EXERCISE GOAL
Find the word "sites" in the data below and copy each line that holds it.

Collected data
- Opening Delimiter -

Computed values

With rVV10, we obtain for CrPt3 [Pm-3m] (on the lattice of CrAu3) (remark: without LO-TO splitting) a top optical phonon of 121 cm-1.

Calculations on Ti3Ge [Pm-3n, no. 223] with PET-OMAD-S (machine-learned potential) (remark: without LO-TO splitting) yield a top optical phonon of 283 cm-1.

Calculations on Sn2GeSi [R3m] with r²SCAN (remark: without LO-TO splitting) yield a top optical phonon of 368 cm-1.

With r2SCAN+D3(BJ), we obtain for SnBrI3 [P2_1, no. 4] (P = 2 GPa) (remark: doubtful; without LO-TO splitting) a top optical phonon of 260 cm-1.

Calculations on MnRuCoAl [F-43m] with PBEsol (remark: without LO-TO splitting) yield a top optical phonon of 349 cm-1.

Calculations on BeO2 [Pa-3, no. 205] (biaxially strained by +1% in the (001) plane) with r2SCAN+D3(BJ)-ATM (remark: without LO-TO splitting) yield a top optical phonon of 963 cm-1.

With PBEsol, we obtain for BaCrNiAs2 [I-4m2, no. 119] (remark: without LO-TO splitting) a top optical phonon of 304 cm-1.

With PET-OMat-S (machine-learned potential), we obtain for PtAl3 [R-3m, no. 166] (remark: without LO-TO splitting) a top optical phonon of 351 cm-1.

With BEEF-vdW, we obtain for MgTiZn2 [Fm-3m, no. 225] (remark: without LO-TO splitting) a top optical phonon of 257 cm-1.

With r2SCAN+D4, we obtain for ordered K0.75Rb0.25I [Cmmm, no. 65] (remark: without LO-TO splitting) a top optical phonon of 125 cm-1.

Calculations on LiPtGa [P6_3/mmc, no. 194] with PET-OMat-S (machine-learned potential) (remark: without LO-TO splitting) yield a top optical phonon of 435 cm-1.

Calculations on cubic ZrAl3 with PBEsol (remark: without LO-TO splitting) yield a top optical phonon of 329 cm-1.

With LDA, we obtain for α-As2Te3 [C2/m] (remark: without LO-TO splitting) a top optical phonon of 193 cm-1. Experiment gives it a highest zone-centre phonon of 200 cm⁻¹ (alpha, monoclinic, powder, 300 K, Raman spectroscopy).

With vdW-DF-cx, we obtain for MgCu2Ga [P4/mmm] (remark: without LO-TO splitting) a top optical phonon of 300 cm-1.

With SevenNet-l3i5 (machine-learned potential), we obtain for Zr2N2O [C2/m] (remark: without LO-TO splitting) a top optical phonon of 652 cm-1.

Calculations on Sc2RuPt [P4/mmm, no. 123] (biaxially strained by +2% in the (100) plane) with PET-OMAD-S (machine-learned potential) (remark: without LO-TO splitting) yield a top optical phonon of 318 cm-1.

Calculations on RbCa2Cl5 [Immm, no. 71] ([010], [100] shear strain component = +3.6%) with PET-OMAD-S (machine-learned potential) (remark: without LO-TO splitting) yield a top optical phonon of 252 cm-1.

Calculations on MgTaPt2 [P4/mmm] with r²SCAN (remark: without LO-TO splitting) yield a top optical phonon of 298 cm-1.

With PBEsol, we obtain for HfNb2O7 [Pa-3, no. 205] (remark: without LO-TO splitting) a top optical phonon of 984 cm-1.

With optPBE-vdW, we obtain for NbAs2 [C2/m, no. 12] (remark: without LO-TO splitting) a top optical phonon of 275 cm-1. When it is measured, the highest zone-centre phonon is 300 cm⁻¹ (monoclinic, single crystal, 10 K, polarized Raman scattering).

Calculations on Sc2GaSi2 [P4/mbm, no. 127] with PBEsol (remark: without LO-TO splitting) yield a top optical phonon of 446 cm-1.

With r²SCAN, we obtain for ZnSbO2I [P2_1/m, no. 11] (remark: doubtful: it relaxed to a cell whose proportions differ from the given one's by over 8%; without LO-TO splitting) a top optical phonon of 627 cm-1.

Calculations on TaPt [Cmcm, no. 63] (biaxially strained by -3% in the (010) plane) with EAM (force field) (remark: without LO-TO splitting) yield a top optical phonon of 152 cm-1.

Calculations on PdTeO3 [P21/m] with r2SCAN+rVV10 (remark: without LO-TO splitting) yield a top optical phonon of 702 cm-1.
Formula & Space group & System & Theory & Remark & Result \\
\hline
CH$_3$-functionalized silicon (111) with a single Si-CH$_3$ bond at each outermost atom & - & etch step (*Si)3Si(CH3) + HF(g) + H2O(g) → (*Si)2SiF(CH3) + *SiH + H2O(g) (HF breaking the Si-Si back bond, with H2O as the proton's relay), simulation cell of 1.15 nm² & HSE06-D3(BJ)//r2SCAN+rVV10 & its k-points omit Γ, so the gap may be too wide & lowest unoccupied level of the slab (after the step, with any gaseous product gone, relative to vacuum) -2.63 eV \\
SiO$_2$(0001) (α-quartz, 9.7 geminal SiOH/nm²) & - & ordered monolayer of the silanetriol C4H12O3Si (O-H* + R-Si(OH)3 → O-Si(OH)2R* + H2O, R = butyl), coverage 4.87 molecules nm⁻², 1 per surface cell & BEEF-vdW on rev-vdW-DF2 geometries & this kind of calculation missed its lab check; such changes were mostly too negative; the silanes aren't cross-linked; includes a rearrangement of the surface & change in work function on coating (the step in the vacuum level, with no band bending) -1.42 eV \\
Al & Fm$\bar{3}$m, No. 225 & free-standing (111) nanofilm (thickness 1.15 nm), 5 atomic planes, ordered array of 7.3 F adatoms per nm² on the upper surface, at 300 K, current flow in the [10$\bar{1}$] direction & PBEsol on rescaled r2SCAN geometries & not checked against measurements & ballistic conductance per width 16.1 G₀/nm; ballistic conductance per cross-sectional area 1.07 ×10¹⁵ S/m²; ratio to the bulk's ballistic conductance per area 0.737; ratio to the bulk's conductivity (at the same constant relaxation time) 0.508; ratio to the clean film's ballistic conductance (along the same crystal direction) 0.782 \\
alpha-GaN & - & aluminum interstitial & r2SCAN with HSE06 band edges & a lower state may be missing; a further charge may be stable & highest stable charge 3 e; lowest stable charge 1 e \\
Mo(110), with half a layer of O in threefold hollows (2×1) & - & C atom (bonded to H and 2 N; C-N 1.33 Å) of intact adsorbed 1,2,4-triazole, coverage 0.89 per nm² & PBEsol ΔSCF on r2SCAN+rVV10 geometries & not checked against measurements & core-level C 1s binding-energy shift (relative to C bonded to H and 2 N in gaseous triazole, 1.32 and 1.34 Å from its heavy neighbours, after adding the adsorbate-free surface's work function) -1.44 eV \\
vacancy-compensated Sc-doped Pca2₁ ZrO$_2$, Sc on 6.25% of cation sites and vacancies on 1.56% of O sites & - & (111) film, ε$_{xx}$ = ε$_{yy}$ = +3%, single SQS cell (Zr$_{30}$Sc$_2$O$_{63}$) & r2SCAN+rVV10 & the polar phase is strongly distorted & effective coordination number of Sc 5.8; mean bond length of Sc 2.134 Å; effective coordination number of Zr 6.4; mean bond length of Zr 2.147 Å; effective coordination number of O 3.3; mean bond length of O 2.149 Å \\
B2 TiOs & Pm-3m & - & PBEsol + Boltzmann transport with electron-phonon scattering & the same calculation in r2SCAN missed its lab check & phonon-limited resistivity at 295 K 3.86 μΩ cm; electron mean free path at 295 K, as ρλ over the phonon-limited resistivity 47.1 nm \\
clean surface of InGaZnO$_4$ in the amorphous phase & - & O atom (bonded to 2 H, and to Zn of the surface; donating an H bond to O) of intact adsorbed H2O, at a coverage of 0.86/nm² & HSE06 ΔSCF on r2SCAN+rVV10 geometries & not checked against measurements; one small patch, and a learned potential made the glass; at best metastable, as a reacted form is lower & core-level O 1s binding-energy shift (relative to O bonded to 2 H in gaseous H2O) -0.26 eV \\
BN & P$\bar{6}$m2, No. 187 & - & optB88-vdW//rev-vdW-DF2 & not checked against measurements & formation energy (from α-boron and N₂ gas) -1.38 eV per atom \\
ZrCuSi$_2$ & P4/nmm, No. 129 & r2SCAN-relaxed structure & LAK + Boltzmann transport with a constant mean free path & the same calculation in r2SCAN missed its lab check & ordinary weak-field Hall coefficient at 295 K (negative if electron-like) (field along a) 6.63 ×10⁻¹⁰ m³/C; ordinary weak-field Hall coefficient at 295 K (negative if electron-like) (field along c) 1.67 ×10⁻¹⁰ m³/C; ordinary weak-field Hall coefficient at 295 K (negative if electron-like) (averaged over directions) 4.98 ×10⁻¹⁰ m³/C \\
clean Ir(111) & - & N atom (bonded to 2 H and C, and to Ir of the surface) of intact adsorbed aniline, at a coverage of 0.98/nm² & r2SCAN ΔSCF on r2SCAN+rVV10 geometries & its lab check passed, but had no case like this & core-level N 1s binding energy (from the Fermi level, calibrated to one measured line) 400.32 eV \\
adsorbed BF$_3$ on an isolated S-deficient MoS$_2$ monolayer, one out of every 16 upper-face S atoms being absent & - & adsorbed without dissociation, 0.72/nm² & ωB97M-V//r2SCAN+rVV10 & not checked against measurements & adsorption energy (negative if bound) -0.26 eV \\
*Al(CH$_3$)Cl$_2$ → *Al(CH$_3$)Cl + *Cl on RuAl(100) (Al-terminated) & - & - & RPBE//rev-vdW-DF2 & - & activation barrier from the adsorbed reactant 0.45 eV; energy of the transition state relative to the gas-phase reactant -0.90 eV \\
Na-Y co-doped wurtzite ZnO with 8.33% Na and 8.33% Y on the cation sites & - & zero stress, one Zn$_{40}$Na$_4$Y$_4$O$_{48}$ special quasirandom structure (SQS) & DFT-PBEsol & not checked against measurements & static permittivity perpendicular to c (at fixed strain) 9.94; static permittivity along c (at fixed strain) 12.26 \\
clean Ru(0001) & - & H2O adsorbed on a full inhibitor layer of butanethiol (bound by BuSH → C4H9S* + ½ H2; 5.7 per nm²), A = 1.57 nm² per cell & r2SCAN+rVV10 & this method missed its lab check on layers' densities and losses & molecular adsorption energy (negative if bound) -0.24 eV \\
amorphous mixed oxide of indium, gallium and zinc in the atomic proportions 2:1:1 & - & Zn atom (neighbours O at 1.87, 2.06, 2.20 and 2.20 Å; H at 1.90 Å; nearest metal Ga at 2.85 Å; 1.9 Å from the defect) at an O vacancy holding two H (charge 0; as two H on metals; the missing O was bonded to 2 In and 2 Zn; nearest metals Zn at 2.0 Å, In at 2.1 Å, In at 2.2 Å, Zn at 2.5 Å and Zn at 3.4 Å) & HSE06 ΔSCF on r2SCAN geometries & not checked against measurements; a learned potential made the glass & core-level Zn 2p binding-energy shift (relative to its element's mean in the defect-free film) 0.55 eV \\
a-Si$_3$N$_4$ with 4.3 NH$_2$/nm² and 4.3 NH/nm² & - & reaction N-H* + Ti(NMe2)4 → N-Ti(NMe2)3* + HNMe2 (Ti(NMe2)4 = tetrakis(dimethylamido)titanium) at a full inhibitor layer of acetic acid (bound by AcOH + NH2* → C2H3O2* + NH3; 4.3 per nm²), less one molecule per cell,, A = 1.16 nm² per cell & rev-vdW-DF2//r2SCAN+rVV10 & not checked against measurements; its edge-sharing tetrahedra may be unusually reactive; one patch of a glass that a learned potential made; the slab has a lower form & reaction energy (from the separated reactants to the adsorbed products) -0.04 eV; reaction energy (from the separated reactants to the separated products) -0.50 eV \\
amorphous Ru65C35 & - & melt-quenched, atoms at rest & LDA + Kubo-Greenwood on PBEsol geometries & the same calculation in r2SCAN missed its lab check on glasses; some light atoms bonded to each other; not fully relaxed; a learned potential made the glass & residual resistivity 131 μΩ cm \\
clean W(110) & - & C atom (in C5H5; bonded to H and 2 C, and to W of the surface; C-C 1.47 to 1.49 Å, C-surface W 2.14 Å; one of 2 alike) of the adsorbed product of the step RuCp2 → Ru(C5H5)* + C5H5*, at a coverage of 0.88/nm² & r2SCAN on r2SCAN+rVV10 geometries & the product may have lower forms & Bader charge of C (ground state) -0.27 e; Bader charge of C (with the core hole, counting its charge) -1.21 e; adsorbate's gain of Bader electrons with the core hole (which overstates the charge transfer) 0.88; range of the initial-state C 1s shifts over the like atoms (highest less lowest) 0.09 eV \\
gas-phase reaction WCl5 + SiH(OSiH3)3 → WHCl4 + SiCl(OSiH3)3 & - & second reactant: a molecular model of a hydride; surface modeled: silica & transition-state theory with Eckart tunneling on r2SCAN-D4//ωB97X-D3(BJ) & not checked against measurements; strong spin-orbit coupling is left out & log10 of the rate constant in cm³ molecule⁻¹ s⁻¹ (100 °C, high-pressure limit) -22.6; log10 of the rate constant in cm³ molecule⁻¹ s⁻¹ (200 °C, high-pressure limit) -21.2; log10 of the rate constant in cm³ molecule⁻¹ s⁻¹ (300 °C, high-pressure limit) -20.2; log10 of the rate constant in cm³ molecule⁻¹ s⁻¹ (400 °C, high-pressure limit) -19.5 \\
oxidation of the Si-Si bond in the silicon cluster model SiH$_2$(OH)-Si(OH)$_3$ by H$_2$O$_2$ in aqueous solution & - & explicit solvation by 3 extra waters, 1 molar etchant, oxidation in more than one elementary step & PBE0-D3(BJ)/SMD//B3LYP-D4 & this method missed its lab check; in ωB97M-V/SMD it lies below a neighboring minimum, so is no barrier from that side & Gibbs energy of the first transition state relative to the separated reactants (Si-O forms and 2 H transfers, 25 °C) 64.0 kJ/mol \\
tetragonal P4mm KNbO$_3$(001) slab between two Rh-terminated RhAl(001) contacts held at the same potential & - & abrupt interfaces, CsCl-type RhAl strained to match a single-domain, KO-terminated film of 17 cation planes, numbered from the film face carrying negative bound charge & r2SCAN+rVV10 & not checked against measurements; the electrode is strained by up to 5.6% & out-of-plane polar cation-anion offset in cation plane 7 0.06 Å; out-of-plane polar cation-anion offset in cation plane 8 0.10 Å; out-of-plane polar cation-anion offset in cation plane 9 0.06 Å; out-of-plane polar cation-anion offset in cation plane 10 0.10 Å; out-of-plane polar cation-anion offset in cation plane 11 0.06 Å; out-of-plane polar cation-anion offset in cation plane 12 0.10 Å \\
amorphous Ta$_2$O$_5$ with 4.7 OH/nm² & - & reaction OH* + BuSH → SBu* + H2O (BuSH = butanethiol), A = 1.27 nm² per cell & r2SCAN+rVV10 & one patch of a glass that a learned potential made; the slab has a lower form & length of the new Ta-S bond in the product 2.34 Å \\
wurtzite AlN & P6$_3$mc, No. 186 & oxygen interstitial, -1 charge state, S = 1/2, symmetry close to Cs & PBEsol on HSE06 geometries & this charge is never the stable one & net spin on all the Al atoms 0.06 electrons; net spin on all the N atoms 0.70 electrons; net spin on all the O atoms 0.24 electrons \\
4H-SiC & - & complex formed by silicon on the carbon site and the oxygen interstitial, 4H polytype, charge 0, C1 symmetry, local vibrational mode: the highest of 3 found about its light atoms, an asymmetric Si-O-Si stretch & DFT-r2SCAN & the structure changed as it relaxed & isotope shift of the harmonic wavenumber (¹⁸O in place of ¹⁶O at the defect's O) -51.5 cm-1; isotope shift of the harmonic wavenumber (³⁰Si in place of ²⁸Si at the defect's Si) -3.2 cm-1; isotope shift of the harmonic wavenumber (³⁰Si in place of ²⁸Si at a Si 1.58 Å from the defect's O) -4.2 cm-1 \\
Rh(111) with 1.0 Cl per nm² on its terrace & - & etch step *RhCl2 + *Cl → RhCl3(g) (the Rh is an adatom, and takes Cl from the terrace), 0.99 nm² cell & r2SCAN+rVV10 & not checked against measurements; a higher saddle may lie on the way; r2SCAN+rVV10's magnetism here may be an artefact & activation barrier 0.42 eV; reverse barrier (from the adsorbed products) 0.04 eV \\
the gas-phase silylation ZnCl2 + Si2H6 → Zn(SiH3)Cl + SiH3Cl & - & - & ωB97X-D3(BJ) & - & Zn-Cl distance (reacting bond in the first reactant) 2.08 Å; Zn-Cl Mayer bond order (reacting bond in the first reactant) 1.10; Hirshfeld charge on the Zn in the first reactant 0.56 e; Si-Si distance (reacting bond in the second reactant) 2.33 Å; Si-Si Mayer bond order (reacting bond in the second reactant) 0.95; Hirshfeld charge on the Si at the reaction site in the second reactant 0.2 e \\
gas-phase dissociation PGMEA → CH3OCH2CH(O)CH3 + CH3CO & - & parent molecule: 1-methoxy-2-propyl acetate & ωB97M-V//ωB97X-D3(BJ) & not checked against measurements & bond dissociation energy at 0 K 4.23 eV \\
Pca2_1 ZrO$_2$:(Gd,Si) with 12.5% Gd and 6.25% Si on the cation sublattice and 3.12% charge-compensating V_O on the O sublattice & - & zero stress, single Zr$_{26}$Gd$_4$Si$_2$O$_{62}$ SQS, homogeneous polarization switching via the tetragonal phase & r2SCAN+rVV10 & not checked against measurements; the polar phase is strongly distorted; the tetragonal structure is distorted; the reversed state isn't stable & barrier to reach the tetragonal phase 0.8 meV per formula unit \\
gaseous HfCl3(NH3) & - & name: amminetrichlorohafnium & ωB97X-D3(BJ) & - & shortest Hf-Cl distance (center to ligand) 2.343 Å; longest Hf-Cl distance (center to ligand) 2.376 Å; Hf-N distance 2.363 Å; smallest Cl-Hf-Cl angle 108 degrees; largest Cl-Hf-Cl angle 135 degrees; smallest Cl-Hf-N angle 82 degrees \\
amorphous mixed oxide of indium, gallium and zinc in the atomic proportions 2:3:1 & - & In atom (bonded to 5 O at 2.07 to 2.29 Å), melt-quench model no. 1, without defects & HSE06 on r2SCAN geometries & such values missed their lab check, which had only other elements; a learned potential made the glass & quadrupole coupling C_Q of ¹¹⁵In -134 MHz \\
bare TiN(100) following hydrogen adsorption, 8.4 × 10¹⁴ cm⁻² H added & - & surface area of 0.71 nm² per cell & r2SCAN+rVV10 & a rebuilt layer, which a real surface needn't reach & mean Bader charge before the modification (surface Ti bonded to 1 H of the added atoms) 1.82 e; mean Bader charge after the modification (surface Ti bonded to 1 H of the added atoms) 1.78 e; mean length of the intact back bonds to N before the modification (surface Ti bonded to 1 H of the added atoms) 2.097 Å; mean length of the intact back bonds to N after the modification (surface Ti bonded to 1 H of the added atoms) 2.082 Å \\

- Closing Delimiter -
- Opening Delimiter -

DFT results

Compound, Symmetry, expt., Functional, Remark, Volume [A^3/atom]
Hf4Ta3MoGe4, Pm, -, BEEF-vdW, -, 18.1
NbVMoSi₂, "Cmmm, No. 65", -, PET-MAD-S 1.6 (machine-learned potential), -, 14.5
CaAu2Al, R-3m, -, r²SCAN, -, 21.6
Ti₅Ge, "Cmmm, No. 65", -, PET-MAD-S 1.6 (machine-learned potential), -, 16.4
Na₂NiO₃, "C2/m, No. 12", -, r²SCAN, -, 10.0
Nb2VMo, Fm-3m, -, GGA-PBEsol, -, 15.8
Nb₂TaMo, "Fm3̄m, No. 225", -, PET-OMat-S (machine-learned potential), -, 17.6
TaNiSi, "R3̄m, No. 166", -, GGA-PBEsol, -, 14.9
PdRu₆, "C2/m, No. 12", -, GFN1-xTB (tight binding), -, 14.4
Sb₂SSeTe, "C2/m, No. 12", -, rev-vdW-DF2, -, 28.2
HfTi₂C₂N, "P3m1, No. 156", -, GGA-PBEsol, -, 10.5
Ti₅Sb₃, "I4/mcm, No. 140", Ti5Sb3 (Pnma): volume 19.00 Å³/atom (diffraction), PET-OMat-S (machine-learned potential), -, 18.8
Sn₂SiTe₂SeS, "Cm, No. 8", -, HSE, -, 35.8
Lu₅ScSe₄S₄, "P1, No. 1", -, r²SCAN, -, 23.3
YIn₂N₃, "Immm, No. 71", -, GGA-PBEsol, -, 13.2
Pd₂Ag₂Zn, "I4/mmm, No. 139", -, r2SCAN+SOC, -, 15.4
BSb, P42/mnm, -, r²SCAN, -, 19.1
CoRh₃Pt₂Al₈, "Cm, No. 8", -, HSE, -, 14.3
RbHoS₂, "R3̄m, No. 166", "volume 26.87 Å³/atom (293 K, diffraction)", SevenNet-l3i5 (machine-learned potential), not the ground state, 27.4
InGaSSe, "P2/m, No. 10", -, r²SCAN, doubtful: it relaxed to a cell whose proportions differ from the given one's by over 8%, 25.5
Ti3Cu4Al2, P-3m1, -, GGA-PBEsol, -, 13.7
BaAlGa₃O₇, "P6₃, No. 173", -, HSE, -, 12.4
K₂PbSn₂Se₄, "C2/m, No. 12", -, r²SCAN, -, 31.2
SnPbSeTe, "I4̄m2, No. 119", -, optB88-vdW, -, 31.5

- Closing Delimiter -

SOLVED EXERCISE
vacancy-compensated Sc-doped Pca2₁ ZrO$_2$, Sc on 6.25% of cation sites and vacancies on 1.56% of O sites & - & (111) film, ε$_{xx}$ = ε$_{yy}$ = +3%, single SQS cell (Zr$_{30}$Sc$_2$O$_{63}$) & r2SCAN+rVV10 & the polar phase is strongly distorted & effective coordination number of Sc 5.8; mean bond length of Sc 2.134 Å; effective coordination number of Zr 6.4; mean bond length of Zr 2.147 Å; effective coordination number of O 3.3; mean bond length of O 2.149 Å \\
Na-Y co-doped wurtzite ZnO with 8.33% Na and 8.33% Y on the cation sites & - & zero stress, one Zn$_{40}$Na$_4$Y$_4$O$_{48}$ special quasirandom structure (SQS) & DFT-PBEsol & not checked against measurements & static permittivity perpendicular to c (at fixed strain) 9.94; static permittivity along c (at fixed strain) 12.26 \\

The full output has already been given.